§ **HOW TO COMPLETE THIS TASK**: Check every line of the records below for the string "tension" and copy the ones that have it.
----------------------------------------
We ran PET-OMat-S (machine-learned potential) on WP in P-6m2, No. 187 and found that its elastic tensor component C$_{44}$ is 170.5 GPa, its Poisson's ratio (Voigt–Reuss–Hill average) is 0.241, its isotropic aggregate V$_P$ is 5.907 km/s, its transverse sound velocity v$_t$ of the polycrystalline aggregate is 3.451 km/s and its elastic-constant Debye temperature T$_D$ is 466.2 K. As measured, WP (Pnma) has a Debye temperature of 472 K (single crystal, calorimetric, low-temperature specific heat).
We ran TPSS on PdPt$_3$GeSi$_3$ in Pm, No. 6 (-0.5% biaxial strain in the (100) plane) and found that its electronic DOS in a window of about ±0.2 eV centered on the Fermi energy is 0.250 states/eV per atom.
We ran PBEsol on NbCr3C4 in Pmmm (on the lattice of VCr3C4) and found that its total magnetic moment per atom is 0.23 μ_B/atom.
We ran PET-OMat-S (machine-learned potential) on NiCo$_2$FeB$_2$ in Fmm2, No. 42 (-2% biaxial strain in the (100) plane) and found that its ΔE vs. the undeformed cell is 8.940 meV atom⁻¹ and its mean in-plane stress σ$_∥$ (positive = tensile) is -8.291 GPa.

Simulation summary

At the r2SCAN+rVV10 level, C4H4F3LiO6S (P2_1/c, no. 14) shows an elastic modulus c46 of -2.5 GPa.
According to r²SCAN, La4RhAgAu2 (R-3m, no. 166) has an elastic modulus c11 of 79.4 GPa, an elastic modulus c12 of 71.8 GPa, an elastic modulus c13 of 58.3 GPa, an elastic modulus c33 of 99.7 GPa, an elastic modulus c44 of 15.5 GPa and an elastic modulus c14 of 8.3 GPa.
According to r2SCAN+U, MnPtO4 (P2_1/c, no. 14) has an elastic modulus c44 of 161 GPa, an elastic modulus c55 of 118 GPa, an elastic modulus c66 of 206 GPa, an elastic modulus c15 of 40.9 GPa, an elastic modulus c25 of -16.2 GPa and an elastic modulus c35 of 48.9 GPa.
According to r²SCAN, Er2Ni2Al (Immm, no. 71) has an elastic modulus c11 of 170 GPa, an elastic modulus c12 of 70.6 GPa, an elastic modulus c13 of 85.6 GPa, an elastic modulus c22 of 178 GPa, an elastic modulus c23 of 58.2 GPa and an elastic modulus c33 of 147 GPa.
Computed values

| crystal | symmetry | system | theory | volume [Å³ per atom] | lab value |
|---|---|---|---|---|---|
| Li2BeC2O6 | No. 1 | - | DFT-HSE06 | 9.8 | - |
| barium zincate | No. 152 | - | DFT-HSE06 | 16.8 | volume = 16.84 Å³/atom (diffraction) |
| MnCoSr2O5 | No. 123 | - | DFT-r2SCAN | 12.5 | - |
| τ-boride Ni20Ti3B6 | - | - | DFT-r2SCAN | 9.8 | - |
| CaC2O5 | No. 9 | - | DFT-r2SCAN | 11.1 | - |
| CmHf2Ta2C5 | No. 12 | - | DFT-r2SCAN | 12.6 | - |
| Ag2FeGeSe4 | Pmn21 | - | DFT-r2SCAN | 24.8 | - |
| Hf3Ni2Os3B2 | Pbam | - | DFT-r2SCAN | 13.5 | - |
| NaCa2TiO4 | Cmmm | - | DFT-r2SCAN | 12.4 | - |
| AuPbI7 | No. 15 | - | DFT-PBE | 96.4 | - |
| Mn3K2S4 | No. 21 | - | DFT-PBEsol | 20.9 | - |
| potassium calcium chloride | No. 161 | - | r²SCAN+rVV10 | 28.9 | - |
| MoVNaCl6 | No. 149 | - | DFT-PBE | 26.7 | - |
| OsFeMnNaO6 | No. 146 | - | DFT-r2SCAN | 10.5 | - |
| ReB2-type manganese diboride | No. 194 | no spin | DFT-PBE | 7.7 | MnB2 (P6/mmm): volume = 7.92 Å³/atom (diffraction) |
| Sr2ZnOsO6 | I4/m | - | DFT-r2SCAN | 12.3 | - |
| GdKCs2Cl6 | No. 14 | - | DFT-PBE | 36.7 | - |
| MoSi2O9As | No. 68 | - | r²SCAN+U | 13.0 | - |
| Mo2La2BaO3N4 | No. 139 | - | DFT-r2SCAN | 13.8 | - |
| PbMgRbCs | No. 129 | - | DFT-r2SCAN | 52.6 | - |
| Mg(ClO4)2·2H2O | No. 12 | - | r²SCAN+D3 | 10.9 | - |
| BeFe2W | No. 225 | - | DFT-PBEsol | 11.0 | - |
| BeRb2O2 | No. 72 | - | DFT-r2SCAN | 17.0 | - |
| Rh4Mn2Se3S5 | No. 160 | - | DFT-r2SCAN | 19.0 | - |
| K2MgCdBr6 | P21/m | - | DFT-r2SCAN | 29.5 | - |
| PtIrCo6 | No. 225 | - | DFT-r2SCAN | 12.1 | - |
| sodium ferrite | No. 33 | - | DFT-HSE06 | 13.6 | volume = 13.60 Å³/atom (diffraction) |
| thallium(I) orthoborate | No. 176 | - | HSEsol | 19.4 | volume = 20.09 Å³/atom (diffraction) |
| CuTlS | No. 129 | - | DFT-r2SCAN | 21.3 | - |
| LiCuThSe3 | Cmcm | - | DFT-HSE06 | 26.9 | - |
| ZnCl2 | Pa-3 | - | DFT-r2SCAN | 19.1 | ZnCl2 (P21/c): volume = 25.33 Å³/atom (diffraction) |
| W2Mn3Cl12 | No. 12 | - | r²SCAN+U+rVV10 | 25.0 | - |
----------------------------------------
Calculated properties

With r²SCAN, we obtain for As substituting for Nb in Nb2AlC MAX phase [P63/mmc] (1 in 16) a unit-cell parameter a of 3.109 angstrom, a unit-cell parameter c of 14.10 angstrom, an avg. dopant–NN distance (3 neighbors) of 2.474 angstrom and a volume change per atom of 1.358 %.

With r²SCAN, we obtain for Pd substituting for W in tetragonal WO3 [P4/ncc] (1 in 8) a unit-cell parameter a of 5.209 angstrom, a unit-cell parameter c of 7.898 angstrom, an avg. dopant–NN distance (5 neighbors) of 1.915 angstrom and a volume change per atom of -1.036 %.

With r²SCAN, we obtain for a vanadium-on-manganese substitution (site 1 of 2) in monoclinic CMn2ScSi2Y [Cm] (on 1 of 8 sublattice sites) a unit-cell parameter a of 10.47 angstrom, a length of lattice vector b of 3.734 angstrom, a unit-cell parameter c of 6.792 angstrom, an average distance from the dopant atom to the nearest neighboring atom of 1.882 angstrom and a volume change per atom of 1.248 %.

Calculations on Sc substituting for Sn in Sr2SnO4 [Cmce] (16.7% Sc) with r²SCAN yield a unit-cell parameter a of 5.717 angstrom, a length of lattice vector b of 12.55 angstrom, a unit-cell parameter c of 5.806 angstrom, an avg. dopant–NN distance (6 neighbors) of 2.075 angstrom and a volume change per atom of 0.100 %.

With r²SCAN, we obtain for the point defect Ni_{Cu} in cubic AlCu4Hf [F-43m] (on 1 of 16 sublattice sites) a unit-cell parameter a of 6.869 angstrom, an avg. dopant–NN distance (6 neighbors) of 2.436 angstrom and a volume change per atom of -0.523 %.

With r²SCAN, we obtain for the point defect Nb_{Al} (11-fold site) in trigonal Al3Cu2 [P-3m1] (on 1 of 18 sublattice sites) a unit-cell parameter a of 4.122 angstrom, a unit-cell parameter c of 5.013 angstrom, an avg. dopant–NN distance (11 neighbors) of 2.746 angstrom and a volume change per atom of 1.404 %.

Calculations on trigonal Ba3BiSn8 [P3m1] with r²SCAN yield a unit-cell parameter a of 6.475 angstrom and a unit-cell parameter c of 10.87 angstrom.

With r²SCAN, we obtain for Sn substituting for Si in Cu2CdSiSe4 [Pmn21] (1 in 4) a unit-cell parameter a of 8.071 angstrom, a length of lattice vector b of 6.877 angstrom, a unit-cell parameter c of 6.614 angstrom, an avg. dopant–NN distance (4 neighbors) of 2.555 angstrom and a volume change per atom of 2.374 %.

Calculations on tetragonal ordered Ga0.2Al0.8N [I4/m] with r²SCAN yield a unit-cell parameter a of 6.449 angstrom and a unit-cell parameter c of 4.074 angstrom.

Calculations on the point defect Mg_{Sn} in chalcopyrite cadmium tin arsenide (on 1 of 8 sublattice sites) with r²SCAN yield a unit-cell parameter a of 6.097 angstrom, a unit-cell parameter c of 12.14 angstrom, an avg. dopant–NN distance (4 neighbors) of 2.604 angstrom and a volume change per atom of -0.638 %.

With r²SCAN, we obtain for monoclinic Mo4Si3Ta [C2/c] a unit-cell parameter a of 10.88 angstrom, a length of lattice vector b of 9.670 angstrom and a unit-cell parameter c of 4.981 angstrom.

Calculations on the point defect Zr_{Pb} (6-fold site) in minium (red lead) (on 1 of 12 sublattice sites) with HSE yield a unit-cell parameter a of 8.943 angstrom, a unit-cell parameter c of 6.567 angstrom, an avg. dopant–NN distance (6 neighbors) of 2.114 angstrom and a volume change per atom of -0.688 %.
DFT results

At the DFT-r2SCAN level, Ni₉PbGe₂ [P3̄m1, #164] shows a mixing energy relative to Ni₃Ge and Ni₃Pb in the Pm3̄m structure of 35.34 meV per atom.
----------------------------------------
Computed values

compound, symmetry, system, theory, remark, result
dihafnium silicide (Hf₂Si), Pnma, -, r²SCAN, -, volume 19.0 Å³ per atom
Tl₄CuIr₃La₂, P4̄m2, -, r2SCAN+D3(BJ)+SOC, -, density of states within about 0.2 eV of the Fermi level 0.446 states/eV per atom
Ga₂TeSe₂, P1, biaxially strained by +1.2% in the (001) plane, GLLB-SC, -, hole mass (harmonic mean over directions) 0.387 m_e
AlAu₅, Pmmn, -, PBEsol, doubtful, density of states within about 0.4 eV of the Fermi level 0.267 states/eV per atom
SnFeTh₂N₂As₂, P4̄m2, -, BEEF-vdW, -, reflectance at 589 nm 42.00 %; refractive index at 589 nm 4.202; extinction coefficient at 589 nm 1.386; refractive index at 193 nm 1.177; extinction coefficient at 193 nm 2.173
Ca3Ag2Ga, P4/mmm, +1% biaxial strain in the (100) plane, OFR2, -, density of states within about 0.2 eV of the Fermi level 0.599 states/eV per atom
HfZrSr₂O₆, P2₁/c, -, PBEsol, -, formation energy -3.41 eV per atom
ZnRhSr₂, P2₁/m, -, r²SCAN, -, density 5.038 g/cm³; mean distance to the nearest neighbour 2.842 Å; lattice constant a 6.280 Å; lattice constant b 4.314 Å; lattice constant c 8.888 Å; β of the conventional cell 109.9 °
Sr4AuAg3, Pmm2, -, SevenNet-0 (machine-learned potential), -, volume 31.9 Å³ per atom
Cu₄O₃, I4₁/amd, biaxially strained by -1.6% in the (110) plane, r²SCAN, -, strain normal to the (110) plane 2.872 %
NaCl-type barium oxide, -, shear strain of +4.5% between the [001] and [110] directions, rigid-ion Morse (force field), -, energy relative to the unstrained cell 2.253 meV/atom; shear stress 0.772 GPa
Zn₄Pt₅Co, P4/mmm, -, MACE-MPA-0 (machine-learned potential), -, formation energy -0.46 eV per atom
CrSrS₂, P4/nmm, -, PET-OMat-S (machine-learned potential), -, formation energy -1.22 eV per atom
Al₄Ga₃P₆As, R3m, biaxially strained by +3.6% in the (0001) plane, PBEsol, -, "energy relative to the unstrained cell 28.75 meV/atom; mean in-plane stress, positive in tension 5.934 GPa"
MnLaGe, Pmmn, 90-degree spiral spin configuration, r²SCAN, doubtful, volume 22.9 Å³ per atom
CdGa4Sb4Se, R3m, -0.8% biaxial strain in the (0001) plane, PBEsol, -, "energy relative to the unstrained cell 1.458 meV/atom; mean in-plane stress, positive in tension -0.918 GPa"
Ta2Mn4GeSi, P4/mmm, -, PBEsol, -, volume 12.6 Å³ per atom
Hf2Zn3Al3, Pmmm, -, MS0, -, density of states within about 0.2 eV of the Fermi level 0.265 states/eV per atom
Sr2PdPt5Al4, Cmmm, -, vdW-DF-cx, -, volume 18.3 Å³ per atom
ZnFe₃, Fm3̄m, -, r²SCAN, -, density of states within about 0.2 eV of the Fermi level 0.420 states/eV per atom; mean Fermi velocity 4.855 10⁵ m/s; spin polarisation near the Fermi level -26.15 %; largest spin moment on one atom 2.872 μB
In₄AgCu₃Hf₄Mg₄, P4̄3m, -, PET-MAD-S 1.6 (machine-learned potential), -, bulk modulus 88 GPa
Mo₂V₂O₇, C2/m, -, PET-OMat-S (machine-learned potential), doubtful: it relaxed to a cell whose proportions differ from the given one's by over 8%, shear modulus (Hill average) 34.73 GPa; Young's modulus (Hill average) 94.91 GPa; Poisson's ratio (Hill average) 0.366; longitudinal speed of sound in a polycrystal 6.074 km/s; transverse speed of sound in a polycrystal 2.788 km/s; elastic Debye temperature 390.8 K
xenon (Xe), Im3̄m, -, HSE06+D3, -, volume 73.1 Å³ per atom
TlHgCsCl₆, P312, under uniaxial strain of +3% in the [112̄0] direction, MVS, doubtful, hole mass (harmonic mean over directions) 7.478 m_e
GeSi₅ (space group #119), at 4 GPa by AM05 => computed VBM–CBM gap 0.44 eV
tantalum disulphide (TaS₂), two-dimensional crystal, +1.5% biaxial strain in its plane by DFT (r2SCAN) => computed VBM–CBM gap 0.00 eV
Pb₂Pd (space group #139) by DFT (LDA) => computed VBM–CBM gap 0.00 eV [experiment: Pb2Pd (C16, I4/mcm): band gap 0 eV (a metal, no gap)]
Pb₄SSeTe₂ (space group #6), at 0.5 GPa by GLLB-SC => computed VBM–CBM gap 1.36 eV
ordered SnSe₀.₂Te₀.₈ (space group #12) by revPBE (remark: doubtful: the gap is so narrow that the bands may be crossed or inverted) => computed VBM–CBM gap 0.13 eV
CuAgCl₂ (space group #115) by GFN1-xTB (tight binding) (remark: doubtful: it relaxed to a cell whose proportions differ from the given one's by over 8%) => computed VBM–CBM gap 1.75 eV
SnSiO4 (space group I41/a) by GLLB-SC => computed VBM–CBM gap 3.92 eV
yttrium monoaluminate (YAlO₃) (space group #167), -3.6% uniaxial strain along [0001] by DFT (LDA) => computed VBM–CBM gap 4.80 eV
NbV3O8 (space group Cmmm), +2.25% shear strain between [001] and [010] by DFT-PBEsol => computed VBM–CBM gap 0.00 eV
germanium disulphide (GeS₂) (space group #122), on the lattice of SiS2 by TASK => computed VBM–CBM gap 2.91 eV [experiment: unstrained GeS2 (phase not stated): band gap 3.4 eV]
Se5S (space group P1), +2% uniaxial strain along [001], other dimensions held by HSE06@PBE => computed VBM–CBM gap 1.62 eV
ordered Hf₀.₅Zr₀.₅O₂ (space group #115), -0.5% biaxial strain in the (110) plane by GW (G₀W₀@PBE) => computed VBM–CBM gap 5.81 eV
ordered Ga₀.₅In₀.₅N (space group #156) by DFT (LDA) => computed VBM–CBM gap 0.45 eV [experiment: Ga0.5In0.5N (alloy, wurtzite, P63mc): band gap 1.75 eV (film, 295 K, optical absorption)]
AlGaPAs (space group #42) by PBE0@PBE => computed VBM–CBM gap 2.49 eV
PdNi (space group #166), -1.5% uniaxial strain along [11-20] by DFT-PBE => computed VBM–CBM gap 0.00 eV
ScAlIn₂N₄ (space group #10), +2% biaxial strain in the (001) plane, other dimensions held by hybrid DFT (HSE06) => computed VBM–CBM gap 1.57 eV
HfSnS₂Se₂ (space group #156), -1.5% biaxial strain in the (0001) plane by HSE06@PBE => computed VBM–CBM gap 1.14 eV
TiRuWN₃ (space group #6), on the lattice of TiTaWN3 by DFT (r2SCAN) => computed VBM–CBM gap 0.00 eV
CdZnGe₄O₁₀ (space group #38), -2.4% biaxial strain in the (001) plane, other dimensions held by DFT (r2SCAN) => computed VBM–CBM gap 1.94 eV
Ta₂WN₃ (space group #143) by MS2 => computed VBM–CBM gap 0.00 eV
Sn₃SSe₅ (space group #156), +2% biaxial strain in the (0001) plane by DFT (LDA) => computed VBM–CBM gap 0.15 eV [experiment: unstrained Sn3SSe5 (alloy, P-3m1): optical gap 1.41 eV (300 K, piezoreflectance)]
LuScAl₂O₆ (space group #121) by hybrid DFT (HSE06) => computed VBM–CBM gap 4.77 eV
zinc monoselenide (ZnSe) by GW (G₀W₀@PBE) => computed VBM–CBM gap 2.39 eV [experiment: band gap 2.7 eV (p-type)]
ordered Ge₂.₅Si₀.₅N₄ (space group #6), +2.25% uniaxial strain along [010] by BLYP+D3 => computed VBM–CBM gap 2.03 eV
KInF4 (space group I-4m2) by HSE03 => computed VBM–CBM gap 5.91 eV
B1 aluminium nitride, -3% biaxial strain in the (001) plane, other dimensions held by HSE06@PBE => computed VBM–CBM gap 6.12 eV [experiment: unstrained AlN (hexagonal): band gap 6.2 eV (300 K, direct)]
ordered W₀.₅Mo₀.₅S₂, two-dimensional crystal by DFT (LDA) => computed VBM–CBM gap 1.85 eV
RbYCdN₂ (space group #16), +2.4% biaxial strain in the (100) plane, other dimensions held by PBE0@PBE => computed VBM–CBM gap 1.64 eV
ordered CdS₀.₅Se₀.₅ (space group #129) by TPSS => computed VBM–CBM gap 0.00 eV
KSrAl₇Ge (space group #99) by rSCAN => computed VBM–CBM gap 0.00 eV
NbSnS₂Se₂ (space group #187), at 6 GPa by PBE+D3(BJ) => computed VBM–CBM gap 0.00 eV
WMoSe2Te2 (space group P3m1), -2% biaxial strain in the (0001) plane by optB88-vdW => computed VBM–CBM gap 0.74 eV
----------------------------------------
§ **ANSWER SPACE**:
Al₄Ga₃P₆As, R3m, biaxially strained by +3.6% in the (0001) plane, PBEsol, -, "energy relative to the unstrained cell 28.75 meV/atom; mean in-plane stress, positive in tension 5.934 GPa"
CdGa4Sb4Se, R3m, -0.8% biaxial strain in the (0001) plane, PBEsol, -, "energy relative to the unstrained cell 1.458 meV/atom; mean in-plane stress, positive in tension -0.918 GPa"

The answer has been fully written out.